--- Exercise ---
Set down exactly the lines of the listing below that begin at the one containing "FeIr4Co3; C2/m; Ru" and end at the last line, both included.

.....

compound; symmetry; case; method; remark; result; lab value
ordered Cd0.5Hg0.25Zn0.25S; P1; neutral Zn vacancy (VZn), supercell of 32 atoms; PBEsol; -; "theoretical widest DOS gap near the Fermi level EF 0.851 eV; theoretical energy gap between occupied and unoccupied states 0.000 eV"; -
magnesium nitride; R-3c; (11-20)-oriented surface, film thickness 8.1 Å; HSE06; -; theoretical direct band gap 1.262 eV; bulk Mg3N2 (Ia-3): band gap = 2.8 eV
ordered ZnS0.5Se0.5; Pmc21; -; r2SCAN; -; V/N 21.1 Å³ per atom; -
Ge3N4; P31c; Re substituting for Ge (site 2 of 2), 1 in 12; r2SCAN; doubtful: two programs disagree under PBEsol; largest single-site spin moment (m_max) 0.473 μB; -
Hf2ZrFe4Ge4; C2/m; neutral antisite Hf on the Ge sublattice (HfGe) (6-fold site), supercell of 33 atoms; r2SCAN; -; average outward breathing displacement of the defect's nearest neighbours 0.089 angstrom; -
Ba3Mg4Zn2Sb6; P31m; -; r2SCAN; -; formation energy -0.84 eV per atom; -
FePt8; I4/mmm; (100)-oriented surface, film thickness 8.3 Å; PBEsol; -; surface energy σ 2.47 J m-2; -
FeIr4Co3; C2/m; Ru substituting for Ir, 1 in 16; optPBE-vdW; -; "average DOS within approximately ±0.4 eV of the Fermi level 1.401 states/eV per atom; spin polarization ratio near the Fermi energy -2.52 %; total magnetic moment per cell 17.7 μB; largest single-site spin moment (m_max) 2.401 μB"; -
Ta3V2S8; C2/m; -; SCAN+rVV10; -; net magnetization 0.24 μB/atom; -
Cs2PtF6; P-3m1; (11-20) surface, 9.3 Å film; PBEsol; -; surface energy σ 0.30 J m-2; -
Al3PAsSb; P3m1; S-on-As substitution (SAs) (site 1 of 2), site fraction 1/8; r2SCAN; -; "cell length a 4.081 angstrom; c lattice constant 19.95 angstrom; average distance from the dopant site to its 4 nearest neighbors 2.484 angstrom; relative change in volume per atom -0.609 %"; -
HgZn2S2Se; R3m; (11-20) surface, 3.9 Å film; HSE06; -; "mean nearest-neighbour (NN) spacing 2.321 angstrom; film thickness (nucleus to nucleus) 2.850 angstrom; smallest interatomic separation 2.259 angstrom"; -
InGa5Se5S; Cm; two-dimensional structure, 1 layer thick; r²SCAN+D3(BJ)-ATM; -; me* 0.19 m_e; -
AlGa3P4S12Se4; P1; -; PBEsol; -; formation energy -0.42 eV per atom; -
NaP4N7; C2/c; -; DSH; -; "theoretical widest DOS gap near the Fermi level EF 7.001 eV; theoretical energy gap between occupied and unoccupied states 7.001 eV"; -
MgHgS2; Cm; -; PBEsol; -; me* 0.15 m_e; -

.....

--- Response to this task ---
FeIr4Co3; C2/m; Ru substituting for Ir, 1 in 16; optPBE-vdW; -; "average DOS within approximately ±0.4 eV of the Fermi level 1.401 states/eV per atom; spin polarization ratio near the Fermi energy -2.52 %; total magnetic moment per cell 17.7 μB; largest single-site spin moment (m_max) 2.401 μB"; -
Ta3V2S8; C2/m; -; SCAN+rVV10; -; net magnetization 0.24 μB/atom; -
Cs2PtF6; P-3m1; (11-20) surface, 9.3 Å film; PBEsol; -; surface energy σ 0.30 J m-2; -
Al3PAsSb; P3m1; S-on-As substitution (SAs) (site 1 of 2), site fraction 1/8; r2SCAN; -; "cell length a 4.081 angstrom; c lattice constant 19.95 angstrom; average distance from the dopant site to its 4 nearest neighbors 2.484 angstrom; relative change in volume per atom -0.609 %"; -
HgZn2S2Se; R3m; (11-20) surface, 3.9 Å film; HSE06; -; "mean nearest-neighbour (NN) spacing 2.321 angstrom; film thickness (nucleus to nucleus) 2.850 angstrom; smallest interatomic separation 2.259 angstrom"; -
InGa5Se5S; Cm; two-dimensional structure, 1 layer thick; r²SCAN+D3(BJ)-ATM; -; me* 0.19 m_e; -
AlGa3P4S12Se4; P1; -; PBEsol; -; formation energy -0.42 eV per atom; -
NaP4N7; C2/c; -; DSH; -; "theoretical widest DOS gap near the Fermi level EF 7.001 eV; theoretical energy gap between occupied and unoccupied states 7.001 eV"; -
MgHgS2; Cm; -; PBEsol; -; me* 0.15 m_e; -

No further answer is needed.